Your goal → From the data below, return the exact lines starting at the line containing "Calculations on a neutral S" and ending at the line containing "According to HSE06 hybrid DFT, the Si(As)", both included, and nothing else.

+++ Material for the task

First-principles data

CuMgBeAlS₄ (space group Pc) by r2SCANh -> calculated minimum direct band gap 4.10 eV, mass per unit volume 2.86 g cm⁻³, energy relative to competing phases 28 meV per atom
TlIn₃As₂P₂ (space group Cmm2) by HSE06 -> calculated minimum direct band gap 0.29 eV, calculated electronic band gap Eg with SOC included 0.21 eV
{"formula": "K2TaNbO6", "sg": "Imm2", "case": "neutral O vacancy (site 1 of 3), 30-atom cell, from the pure elements", "xc": "TM", "remark": "doubtful: it includes the strain energy of another functional's geometry", "formation energy E_f [eV]": 5.7}
{"formula": "VMoN₂", "sg": "P6̄m2", "case": "(112̄0) surface plane, 4.2-Å-thick slab", "xc": "HSE12s", "work function Φ [eV]": 4.0}
{"formula": "LiZrAu4", "sg": "F-43m", "xc": "MS0", "formation energy from the elements [eV per atom]": -0.4}
{"formula": "ordered Hf₀.₇₅Zr₀.₂₅N", "sg": "C2/c", "xc": "optB88-vdW", "calculated energy gap [eV]": 0.0}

Computed values

With r2SCAN, we obtain for a neutral vacancy on the Hf sublattice (next to 5 S and 1 Se) in a sheet of Hf3S3Se2Te (relative to the pure elements, supercell of 27 atoms) a formation energy of 6.87 eV.

With r2SCAN, we obtain for a neutral vacancy on the S sublattice (site 2 of 2) in Pb7S3Se4 [C2/m, no. 12] (relative to the pure elements, supercell of 28 atoms) a formation energy of 2.52 eV.

Calculations on a neutral Ar interstitial in MgZr2Al intermetallic [P4/mmm, no. 123] (relative to the pure elements, supercell of 36 atoms) with r2SCAN yield a formation energy of 5.61 eV.

With HSE06, we obtain for a neutral vacancy on the Sb sublattice in AgSbSe3 [C2/m, no. 12] (relative to the pure elements, supercell of 30 atoms) (remark: doubtful: it includes the strain energy of another functional's geometry) a formation energy of 1.99 eV.

Calculations on neutral antisite Ni on the Cl sublattice in KNiRhCl6 (potassium nickel rhodium chloride) [P312, no. 149] (relative to the pure elements, supercell of 27 atoms) with r2SCAN (remark: doubtful: it includes the strain energy of another functional's geometry) yield a formation energy of 4.01 eV.

With LDA, we obtain for a neutral vacancy on the Se sublattice (site 2 of 3) in Cd2Zn4S3Se3 [Pmm2, no. 25] (relative to the pure elements, supercell of 24 atoms) (remark: doubtful: it includes the strain energy of another functional's geometry) a formation energy of 3.84 eV.

Calculations on a neutral vacancy on the Pb sublattice (next to 3 Se and 3 Te) in Pb4SSeTe2 [R-3m, no. 166] (relative to the pure elements, supercell of 32 atoms) with MACE-MPA-0 (machine-learned potential) yield a formation energy of 1.41 eV.

Calculations on a neutral I self-interstitial in Sr4GeTeI2 [P2/m, no. 10] (relative to the pure elements, supercell of 32 atoms) with HSE06 (remark: doubtful: it includes the strain energy of another functional's geometry) yield a formation energy of -1.13 eV.

With OFR2, we obtain for neutral antisite Sb on the Al sublattice in InAlBSb3 [Imm2, no. 44] (relative to the pure elements, supercell of 30 atoms) (remark: doubtful: it includes the strain energy of another functional's geometry) a formation energy of 1.89 eV.

Calculations on a neutral V vacancy in VCo7 [Fm-3m] (32-atom cell, Co-rich) with r2SCAN+rVV10 (remark: doubtful) yield a formation energy of 1.52 eV.

Calculations on a neutral vacancy on the O sublattice (next to 1 In and 2 Ta) in indium tantalate [Cmmm, no. 65] (relative to the pure elements, supercell of 24 atoms) with HSE06 (remark: doubtful: it includes the strain energy of another functional's geometry) yield a formation energy of 4.70 eV.

Calculations on a neutral Ti self-interstitial in Ti6N (titanium nitride) [P-31m, no. 162] (supercell of 28 atoms, under nitrogen-rich conditions) with LDA (remark: doubtful: it includes the strain energy of another functional's geometry) yield a formation energy of 2.31 eV.

With r2SCAN, we obtain for a neutral vacancy on the Zn sublattice in RhNiZn2 intermetallic [Fm-3m, no. 225] (relative to the pure elements, supercell of 32 atoms) a formation energy of 2.66 eV.

Calculations on a neutral Ag vacancy in Ag2ZnSiTe4 [I-42m] (32-atom cell, from the pure elements) with PET-OMat-S (machine-learned potential) yield a formation energy of 0.21 eV.

Calculations on neutral antisite Ag on the Au sublattice (site 1 of 4) in Au7Ag3 intermetallic [P-1, no. 2] (supercell of 30 atoms, under silver-rich conditions) with HSE06 (remark: doubtful: it includes the strain energy of another functional's geometry) yield a formation energy of -0.12 eV.

With HSE06, we obtain for a neutral vacancy on the Cu sublattice (site 1 of 2) in Ag3Cu4 intermetallic [R3, no. 146] (supercell of 28 atoms, under silver-rich conditions) (remark: doubtful: it includes the strain energy of another functional's geometry) a formation energy of 0.95 eV.

With r2SCAN, we obtain for neutral antisite Co on the B sublattice (site 2 of 2) in MgScCo4B4 (magnesium scandium cobalt boride) [P4/mmm, no. 123] (relative to the pure elements, supercell of 40 atoms) a formation energy of 2.66 eV.

With r2SCAN, we obtain for a neutral vacancy on the Cd sublattice (site 1 of 3) in ordered Mg0.5Cd0.5Se [P3m1, no. 156] (relative to the pure elements, supercell of 48 atoms) (remark: doubtful) a formation energy of 3.96 eV.

With PBEsol, we obtain for a neutral vacancy on the P sublattice in ordered AlP0.2Sb0.8 [I-4, no. 82] (relative to the pure elements, supercell of 40 atoms) (remark: doubtful: the cell's symmetry or starting geometry may have kept it from a lower structure) a formation energy of 3.69 eV.

With HSE06, we obtain for a neutral vacancy on the Ge sublattice (site 2 of 2) in ordered Ge0.25Si0.75 [P31m, no. 157] (supercell of 72 atoms, under silicon-rich conditions) (remark: doubtful: it includes the strain energy of another functional's geometry) a formation energy of 4.20 eV.

With r2SCAN+D3(BJ)-ATM, we obtain for neutral antisite Sc on the Y sublattice (site 1 of 2) in Y2ScInN4 (yttrium scandium indium nitride) [Pmm2, no. 25] (relative to the pure elements, supercell of 32 atoms) a formation energy of -0.26 eV.

Calculations on a neutral vacancy on the Ge sublattice (site 3 of 6) in ordered Sn0.25Si0.25Ge0.5 [Pmm2, no. 25] (relative to the pure elements, supercell of 32 atoms) with PBEsol (remark: doubtful) yield a formation energy of 2.07 eV.

With PBEsol, we obtain for a neutral vacancy on the Sc sublattice in ScCrS3 (scandium chromium sulfide) [R-3, no. 148] (relative to the pure elements, supercell of 30 atoms) a formation energy of 5.81 eV.

With HSE06, we obtain for a neutral Al interstitial in ZnAl2Se4 [P-42m] (56-atom cell, from the pure elements) (remark: doubtful: it includes the strain energy of another functional's geometry) a formation energy of 3.46 eV.

Calculations on neutral antisite Al on the As sublattice (site 1 of 3) in Ga4Al2P3As3 [Pm, no. 6] (relative to the pure elements, supercell of 24 atoms) with r2SCAN+D3(BJ) (remark: doubtful: it includes the strain energy of another functional's geometry) yield a formation energy of 3.83 eV.

With PET-MAD-S 1.6+D3(BJ) (machine-learned potential), we obtain for a neutral Mg vacancy in MgCdZn2Te4 [I-4] (40-atom cell, from the pure elements) a formation energy of 3.33 eV.

Calculations on a neutral vacancy on the Ag sublattice (next to 10 Ag and 2 Cr) in CrAg7 intermetallic [Fm-3m, no. 225] (supercell of 32 atoms, under chromium-rich conditions) with HSE06 (remark: doubtful: it includes the strain energy of another functional's geometry) yield a formation energy of 0.92 eV.

Calculations on a neutral Ba self-interstitial in BaSrGa4O8 (barium strontium gallium oxide) [P-31m, no. 162] (relative to the pure elements, supercell of 42 atoms) with HSE06 (remark: doubtful: it includes the strain energy of another functional's geometry) yield a formation energy of 3.95 eV.

Calculations on a neutral S self-interstitial in Hf3S4Se2 [P31m, no. 157] (relative to the pure elements, supercell of 27 atoms) with rev-vdW-DF2 (remark: doubtful: it includes the strain energy of another functional's geometry) yield a formation energy of 1.32 eV.

With HSE06, we obtain for a neutral vacancy on the Te sublattice (site 1 of 4) in Ge3STe2 [P1, no. 1] (relative to the pure elements, supercell of 48 atoms) (remark: doubtful: it includes the strain energy of another functional's geometry) a formation energy of 0.95 eV.

With PET-OMat-S (machine-learned potential), we obtain for neutral antisite Hf on the Ga sublattice in Hf3Ti7Ga3Sb3 (hafnium titanium gallium antimonide) [P-62m, no. 189] (relative to the pure elements, supercell of 32 atoms) a formation energy of 2.22 eV.

With MS0, we obtain for a neutral vacancy on the Ta sublattice in Ti4TaN4 (titanium tantalum nitride) [I4/m, no. 87] (relative to the pure elements, supercell of 36 atoms) (remark: doubtful: it includes the strain energy of another functional's geometry) a formation energy of 1.79 eV.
Computed values

According to r2SCAN meta-GGA, the Si(P) defect in B4N3P in Amm2 (sublattice concentration 1/8) has a substitutional energy of 2.75 eV.
At the HSE06 hybrid DFT level, NbMoSn4 in I4/mcm shows a mean density of states in a window of roughly ±0.4 eV centred on EF of 0.450 states/eV per atom.
According to DFT (PBEsol), a neutral Zr-on-Si antisite (next to 6 Sc and 3 Zr) in ScZrSi in P-62m (27-atom cell, from the pure elements) has an E_f of 3.32 eV.
At the HSE06 hybrid DFT level, the (100) InAlAsSb surface in Pmmn (17.5 Å thick film) (remark: doubtful: it includes the strain energy of another functional's geometry) shows an E_surf of 0.30 J m⁻².
At the DFT (PBEsol) level, Y2Fe2Ga in P2/m shows an elastic-constant Debye temperature TD of 316.2 K.
According to MEAM (force field), Cr3FeCo8 in Cm has an incompressibility of 202 GPa.
According to HSE06 hybrid DFT, the Si(As) defect in WZ indium arsenide (doped with 6.25% silicon) (remark: doubtful) has a total spin moment ms of the cell of 0.250 μB and a max. atomic spin moment ms of 0.041 μB.
According to r2SCAN+rVV10, the O(i)^0 defect in Cu2NiSnO4 in P2/m (relative to the pure elements, supercell of 32 atoms) has an E_f of -0.70 eV.
At the HISS level, Br substituting for Cl in Ba3Tm2O5Cl2 in I4/mmm (1 in 4) (remark: doubtful) shows a calculated maximum gap around the Fermi energy of 5.727 eV.
At the PET-OMat-S (machine-learned potential) level, the (101) Sc3RhNi2 surface in P4/mmm (9.0 Å thick film) shows an E_surf of 1.65 J m⁻².
At the DFT (PBEsol) level, AuSn5P4 in I4/mmm shows a mean atomic volume of 21.3 Å^3/atom.
At the r2SCAN meta-GGA level, the Sn(V) defect (site 2 of 3) in V5Mn6Ga in C2/m (sublattice concentration 1/10) (remark: doubtful) shows a substitutional energy of 0.22 eV.
At the BEEF-vdW level, Ga2Mg5Bi in I4/mmm shows a calculated band-gap energy of 0.00 eV.
At the HSE06 hybrid DFT level, NdTiGe in P4/nmm shows a calculated band-gap energy of 0.00 eV.
According to HSE06 hybrid DFT, the (110) surface of Pd8Zn2Sb in C2/m (11.6 Å film) has a calculated band-gap energy of 0.00 eV.
According to DFT (PBEsol), the (001) surface of La2NTe in P4/nmm (9.3 Å film) has an E_surf of 0.38 J m⁻².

ordered In<sub>0.25</sub>Ga<sub>0.625</sub>Al<sub>0.125</sub>P (P3m1, No. 156), neutral vacancy on the In sublattice (V<sub>In</sub>) (site 1 of 2), supercell of 48 atoms by DFT (r2SCAN) => average outward breathing displacement of the defect's nearest neighbours -0.370 angstrom, displacement d<sub>max</sub> of the most displaced host atom 0.389 angstrom
SrAl<sub>3</sub>Si (I4mm, No. 107), neutral vacancy on the Al sublattice (V<sub>Al</sub>) (4-fold site), supercell of 45 atoms by DFT (r2SCAN) => average outward breathing displacement of the defect's nearest neighbours -0.032 angstrom, displacement d<sub>max</sub> of the most displaced host atom 0.189 angstrom
ordered Ge<sub>3.5</sub>Si<sub>2.5</sub>C (R3m, No. 160), neutral vacancy on the Si sublattice (V<sub>Si</sub>) (next to 4 Ge), supercell of 42 atoms by DFT (r2SCAN) => average outward breathing displacement of the defect's nearest neighbours -0.208 angstrom, displacement d<sub>max</sub> of the most displaced host atom 0.596 angstrom
Sn5Ge7 (P2), neutral Ge vacancy (site 1 of 4), 24-atom cell by DFT (r2SCAN) => average outward breathing displacement of the defect's nearest neighbours -0.268 angstrom, displacement d<sub>max</sub> of the most displaced host atom 0.451 angstrom
GaS (Pnnm), neutral Ga vacancy, 64-atom cell by DFT (r2SCAN) => average outward breathing displacement of the defect's nearest neighbours 0.084 angstrom, displacement d<sub>max</sub> of the most displaced host atom 0.744 angstrom
Ba<sub>3</sub>SiO (Imma, No. 74), neutral vacancy on the Si sublattice (V<sub>Si</sub>), supercell of 30 atoms by DFT (r2SCAN) => average outward breathing displacement of the defect's nearest neighbours -0.157 angstrom, displacement d<sub>max</sub> of the most displaced host atom 0.253 angstrom
ferric phosphate (P-1, No. 2), neutral vacancy on the O sublattice (V<sub>O</sub>) (site 3 of 4), supercell of 36 atoms by DFT (r2SCAN) => average outward breathing displacement of the defect's nearest neighbours -0.183 angstrom, displacement d<sub>max</sub> of the most displaced host atom 0.201 angstrom
Mg<sub>2</sub>YSnN (P4/mmm, No. 123), neutral vacancy on the Sn sublattice (V<sub>Sn</sub>), supercell of 30 atoms by DFT (r2SCAN) => average outward breathing displacement of the defect's nearest neighbours 0.025 angstrom, displacement d<sub>max</sub> of the most displaced host atom 0.051 angstrom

Calculated properties

cristobalite-like boron phosphate
functional: BLYP
bulk modulus: 59 GPa
lab value: bulk modulus = 56 GPa (powder, high-pressure X-ray diffraction)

++++++

Solution to this exercise →
Calculations on a neutral S self-interstitial in Hf3S4Se2 [P31m, no. 157] (relative to the pure elements, supercell of 27 atoms) with rev-vdW-DF2 (remark: doubtful: it includes the strain energy of another functional's geometry) yield a formation energy of 1.32 eV.

With HSE06, we obtain for a neutral vacancy on the Te sublattice (site 1 of 4) in Ge3STe2 [P1, no. 1] (relative to the pure elements, supercell of 48 atoms) (remark: doubtful: it includes the strain energy of another functional's geometry) a formation energy of 0.95 eV.

With PET-OMat-S (machine-learned potential), we obtain for neutral antisite Hf on the Ga sublattice in Hf3Ti7Ga3Sb3 (hafnium titanium gallium antimonide) [P-62m, no. 189] (relative to the pure elements, supercell of 32 atoms) a formation energy of 2.22 eV.

With MS0, we obtain for a neutral vacancy on the Ta sublattice in Ti4TaN4 (titanium tantalum nitride) [I4/m, no. 87] (relative to the pure elements, supercell of 36 atoms) (remark: doubtful: it includes the strain energy of another functional's geometry) a formation energy of 1.79 eV.
Computed values

According to r2SCAN meta-GGA, the Si(P) defect in B4N3P in Amm2 (sublattice concentration 1/8) has a substitutional energy of 2.75 eV.
At the HSE06 hybrid DFT level, NbMoSn4 in I4/mcm shows a mean density of states in a window of roughly ±0.4 eV centred on EF of 0.450 states/eV per atom.
According to DFT (PBEsol), a neutral Zr-on-Si antisite (next to 6 Sc and 3 Zr) in ScZrSi in P-62m (27-atom cell, from the pure elements) has an E_f of 3.32 eV.
At the HSE06 hybrid DFT level, the (100) InAlAsSb surface in Pmmn (17.5 Å thick film) (remark: doubtful: it includes the strain energy of another functional's geometry) shows an E_surf of 0.30 J m⁻².
At the DFT (PBEsol) level, Y2Fe2Ga in P2/m shows an elastic-constant Debye temperature TD of 316.2 K.
According to MEAM (force field), Cr3FeCo8 in Cm has an incompressibility of 202 GPa.
According to HSE06 hybrid DFT, the Si(As) defect in WZ indium arsenide (doped with 6.25% silicon) (remark: doubtful) has a total spin moment ms of the cell of 0.250 μB and a max. atomic spin moment ms of 0.041 μB.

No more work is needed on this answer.